Chichester Festival Theatre, located in Chichester, Sussex, England, was designed by Philip Powell and Hidalgo Moya, and opened by its founder Leslie Evershed-Martin in 1962. Subsequently the smaller and more intimate Minerva Theatre was built nearby in 1989.
The inaugural Artistic Director was Sir Laurence Olivier, and it was at Chichester that the first National Theatre company was formed. Chichester's productions would transfer to the NT's base at the Old Vic in London. The opening productions in 1962 were: The Chances by John Fletcher (first production 1638) which opened on 3 July; The Broken Heart (1633), by John Ford, opened 9 July; Uncle Vanya (1896), by Anton Chekov, opened 16 July. Among the actors in the opening season were: Lewis Casson, Fay Compton, Joan Greenwood, Rosemary Harris, Kathleen Harrison, Keith Michell, André Morell, John Neville, Laurence Olivier, Joan Plowright, Michael Redgrave, Athene Seyler, Sybil Thorndike and Peter Woodthorpe.

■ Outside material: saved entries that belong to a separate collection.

Relaxed surfaces of SrCa3Lu8O16 (Pm)

Miller indices refer to the conventional cell with roughly a = 9.8 Å, b = 3.3 Å, c = 11.6 Å, beta = 90.0°. A slab's termination, or an adsorbate's site, needn't be the most stable one. Unless it was free, the lattice is the bulk crystal's, which may come from another functional.

A (001) slab (3 Ca, 8 Lu, 16 O and 1 Sr atoms), relaxed in r2SCAN with the first 12 atoms held:
28
Lattice="3.2959 0 0 0 9.7686 0 0 0 26.0932" pbc="T T F"
O 1.648 8.986 11.022
Lu 0 0.728 11.404
Lu 1.648 4.14 11.416
Ca 0 7.294 11.878
O 1.648 2.054 12.126
O 0 4.73 12.673
O 0 9.595 13.404
O 1.648 6.95 13.826
Sr 0 2.426 14.189
Lu 1.648 8.985 14.647
Lu 0 5.676 14.669
O 1.648 4.191 15.085
O 1.648 4.578 7.86
O 0 7.665 8.316
Ca 1.648 2.538 8.662
Lu 0 5.539 8.762
Lu 1.648 8.822 8.907
O 0 0.725 9.033
O 0 3.501 10.003
O 1.648 6.118 10.434
O 1.648 1.151 15.693
O 0 8.283 16.044
O 0 5.611 17.123
Lu 1.648 3.973 17.201
Lu 0 0.635 17.32
Ca 1.648 7.4 17.453
O 0 2.767 17.724
O 1.648 9.435 18.23

A (001) slab (3 Ca, 8 Lu, 16 O and 1 Sr atoms), relaxed in r2SCAN with the first 12 atoms held:
28
Lattice="3.2959 0 0 0 9.7686 0 0 0 26.2693" pbc="T T F"
O 0 5.693 11.208
Lu 0 0.754 11.518
Lu 1.648 4.171 11.587
Ca 1.648 7.406 11.955
O 0 2.812 12.317
O 1.648 0.051 12.689
O 1.648 4.973 13.596
O 0 7.695 13.953
Ca 1.648 2.523 14.337
Lu 1.648 9.02 14.704
Lu 0 5.659 14.776
O 0 0.781 15.079
O 0 0.226 7.877
O 1.648 6.998 8.383
Sr 0 2.424 8.605
Lu 1.648 9.099 8.831
Lu 0 5.925 9.097
O 1.648 4.268 9.219
O 1.648 1.361 10.091
O 0 8.497 10.494
O 0 3.655 15.776
O 1.648 6.314 16.18
O 1.648 9.074 17.107
Lu 0 0.972 17.208
Lu 1.648 4.25 17.431
Ca 0 7.271 17.524
O 1.648 2.117 17.835
O 0 5.225 18.323

A (100) slab (6 Ca, 16 Lu, 32 O and 2 Sr atoms), relaxed in r2SCAN with the first 32 atoms held:
56
Lattice="3.2959 0 0 0 11.6002 0 0 0 34.8371" pbc="T T F"
O 1.648 9.618 12.129
Sr 0 7.556 12.506
Ca 1.648 1.704 12.591
O 0 3.724 12.874
O 0 0.26 13.704
Lu 1.648 4.457 14.232
Lu 1.648 10.332 14.214
O 1.648 6.663 14.273
O 0 9.076 14.806
O 1.648 2.45 15.038
Lu 0 1.271 15.727
O 0 4.839 15.754
Lu 0 7.082 15.758
O 1.648 11.331 16.225
O 1.648 7.928 17.029
Ca 0 9.877 17.369
Ca 1.648 4.096 17.469
O 0 2.099 17.761
O 0 5.594 18.539
Lu 1.648 1.351 19.088
Lu 1.648 7.112 19.066
O 1.648 10.737 19.059
O 0 8.356 19.674
O 1.648 3.368 19.883
O 0 0.979 20.618
Lu 0 4.541 20.584
Lu 0 10.358 20.57
O 1.648 6.055 21.054
O 1.648 9.64 21.898
Sr 0 7.578 22.275
Ca 1.648 1.725 22.359
O 0 3.746 22.643
Ca 1.648 3.894 7.967
O 0 2.296 8.086
O 0 5.528 8.664
Lu 1.648 1.285 9.31
Lu 1.648 7.017 9.372
O 1.648 10.791 9.365
O 0 8.181 9.942
O 1.648 3.355 10.208
Lu 0 10.319 10.647
O 0 1.001 10.869
Lu 0 4.463 10.865
O 1.648 6.03 11.237
O 0 0.273 23.535
Lu 1.648 10.308 23.93
O 1.648 6.744 24.042
Lu 1.648 4.479 24.129
O 0 9.146 24.563
O 1.648 2.356 24.792
Lu 0 1.235 25.408
O 0 4.924 25.444
Lu 0 7.025 25.549
O 1.648 11.334 26.106
O 1.648 8.091 26.743
Ca 0 9.685 26.807

A (30-2) slab (12 Ca, 32 Lu, 64 O and 4 Sr atoms), relaxed in r2SCAN with the first 44 atoms held:
112
Lattice="3.2959 0 0 0 39.8717 0 0 0 26.7657" pbc="T T F"
O 1.648 26.51 11.506
Ca 0 24.682 11.791
Lu 0 28.096 11.827
O 1.648 29.461 11.804
Ca 1.648 4.713 11.887
Lu 0 8.155 11.859
Lu 1.648 21.44 11.916
Lu 1.648 1.527 11.954
O 0 10.359 12.007
Lu 0 18.454 11.979
Lu 0 38.412 11.975
Lu 1.648 11.745 12.106
Ca 1.648 15.13 12.147
Lu 1.648 31.606 12.085
Sr 0 35.153 12.099
O 0 13.326 12.41
O 1.648 37.135 12.78
O 0 0.453 13.105
O 1.648 19.544 13.13
O 0 22.226 13.055
O 1.648 33.509 13.201
O 1.648 8.27 13.382
O 0 16.753 13.384
O 1.648 2.896 13.635
O 0 5.495 13.554
O 0 31.193 13.598
O 1.648 24.603 13.685
O 0 27.821 14.006
O 1.648 11.63 14.348
Ca 0 9.802 14.633
O 1.648 14.582 14.646
Lu 0 13.216 14.669
Ca 1.648 29.705 14.729
Lu 0 33.147 14.701
Lu 0 3.574 14.821
Lu 1.648 6.56 14.758
Lu 0 23.533 14.817
Lu 1.648 26.519 14.796
O 0 35.351 14.849
Lu 1.648 16.726 14.927
Sr 0 20.273 14.941
Lu 1.648 36.736 14.948
Ca 1.648 0.251 14.989
O 0 38.318 15.252
O 0 35.132 8.073
O 0 7.701 8.268
O 1.648 14.49 8.267
O 1.648 21.818 8.333
O 1.648 31.99 8.298
O 0 17.876 8.478
O 1.648 1.473 8.733
O 1.648 4.452 8.867
Lu 0 33.121 8.95
Lu 0 3.143 8.99
Ca 1.648 19.591 8.993
Lu 1.648 36.041 9.038
Lu 1.648 16.537 9.073
O 0 25.169 9.085
Lu 1.648 6.732 9.155
Lu 0 22.8 9.169
Ca 0 39.799 9.202
Sr 0 9.949 9.27
Lu 0 13.605 9.256
Lu 1.648 26.485 9.356
Ca 1.648 30.091 9.419
O 0 28.15 9.491
O 1.648 12.015 9.811
O 0 37.356 9.952
O 1.648 34.392 10.347
O 1.648 8.593 10.448
O 0 15.393 10.39
O 0 20.559 10.607
O 0 31.544 10.618
O 0 6.159 10.839
O 1.648 17.836 10.829
O 1.648 23.33 10.752
O 1.648 39.493 10.911
O 0 2.765 11.094
O 1.648 22.327 15.736
O 0 7.255 15.901
O 0 25.413 15.887
O 0 1.654 15.981
O 1.648 18.662 15.991
O 1.648 4.454 16.13
O 1.648 33.325 16.179
O 0 16.232 16.343
O 1.648 9.68 16.414
O 0 30.452 16.351
O 1.648 27.549 16.793
O 0 13.089 16.982
Ca 0 34.726 17.328
O 1.648 36.669 17.263
Ca 1.648 15.026 17.417
Lu 0 38.325 17.401
Lu 1.648 11.475 17.538
Lu 1.648 2.104 17.582
Lu 0 18.106 17.626
Ca 1.648 25.04 17.566
O 1.648 39.642 17.648
Lu 0 8.563 17.696
Lu 0 28.823 17.689
O 0 20.503 17.839
Lu 1.648 21.85 17.82
Lu 1.648 31.731 17.82
Sr 0 5.417 17.903
O 0 23.506 18.103
O 1.648 7.272 18.352
O 0 3.021 18.482
O 0 10.601 18.521
O 1.648 17.096 18.481
O 0 32.848 18.478
O 1.648 29.736 18.668

A (20-1) slab (9 Ca, 24 Lu, 48 O and 3 Sr atoms), relaxed in r2SCAN with the first 39 atoms held:
84
Lattice="3.2959 0 0 0 25.153 0 0 0 29.7666" pbc="T T F"
Lu 0 3.875 12.035
O 0 16.716 12.205
Ca 1.648 0.591 12.578
O 0 7.745 12.678
Lu 1.648 22.376 12.92
O 1.648 10.177 13.036
O 0 13.411 12.991
O 0 20.988 12.978
O 0 23.981 13.043
O 1.648 5.088 13.056
Lu 0 18.781 13.08
Ca 1.648 15.365 13.497
O 0 2.343 13.624
Lu 1.648 12.206 13.924
Lu 0 9.242 14.282
O 1.648 19.067 14.58
Sr 0 6.017 14.773
O 1.648 0.329 15.123
O 0 16.33 15.065
Lu 1.648 2.491 15.16
O 1.648 8.064 15.226
O 0 11.269 15.189
O 1.648 22.515 15.161
Lu 0 24.128 15.301
O 1.648 13.756 15.439
Ca 0 20.731 15.65
O 1.648 4.509 16.054
Lu 1.648 17.524 16.141
Lu 0 14.565 16.541
O 0 2.252 16.71
Ca 1.648 11.281 17.083
O 0 18.434 17.184
Lu 1.648 7.912 17.425
O 0 6.525 17.483
O 0 9.518 17.549
O 1.648 20.867 17.541
O 0 24.1 17.496
Lu 0 4.318 17.585
O 1.648 15.778 17.561
O 1.648 6.782 7.982
O 0 10.116 8.253
O 0 13.154 8.424
Ca 1.648 14.916 8.409
Lu 1.648 11.426 8.484
O 0 2.918 8.584
Lu 0 7.853 8.702
O 1.648 24.695 8.765
Ca 1.648 4.7 8.934
O 0 16.465 9.162
Lu 1.648 1.699 9.34
Lu 0 23.986 9.846
O 1.648 8.536 10.233
O 0 5.808 10.416
Sr 0 20.579 10.413
O 1.648 11.727 10.564
Lu 1.648 16.881 10.65
O 1.648 22.389 10.582
O 1.648 14.643 10.671
O 0 0.689 10.769
O 1.648 3.157 10.93
Lu 0 13.3 10.859
Ca 0 9.857 11.252
O 1.648 18.981 11.37
Lu 1.648 6.827 11.632
O 0 12.818 17.885
Ca 1.648 0.901 18.037
Lu 1.648 22.892 18.677
Lu 0 19.95 18.858
O 1.648 4.796 19.001
Sr 0 16.851 19.381
Lu 1.648 13.377 19.492
O 0 2.147 19.551
O 1.648 18.624 19.628
O 0 21.931 19.616
O 1.648 8.199 19.713
Lu 0 9.765 19.686
O 1.648 11.145 19.771
O 1.648 24.706 19.91
Ca 0 6.212 20.013
O 0 14.447 20.176
Lu 1.648 3.379 20.837
Lu 0 0.531 20.982
O 0 4.595 21.389
O 1.648 1.526 21.911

The Festival Season usually runs from April to September and includes productions from classics to contemporary writing and musicals.
During this time the theatre also puts on outdoor promenade performances and organises other festival events including cabaret and comedy nights. A range of events is designed to add to the experience of visiting the theatre, including platform events, family days, tours and talks.
The theatre is currently run as a registered charity and is chaired by Sir William Castell. It is a Grade II* listed building.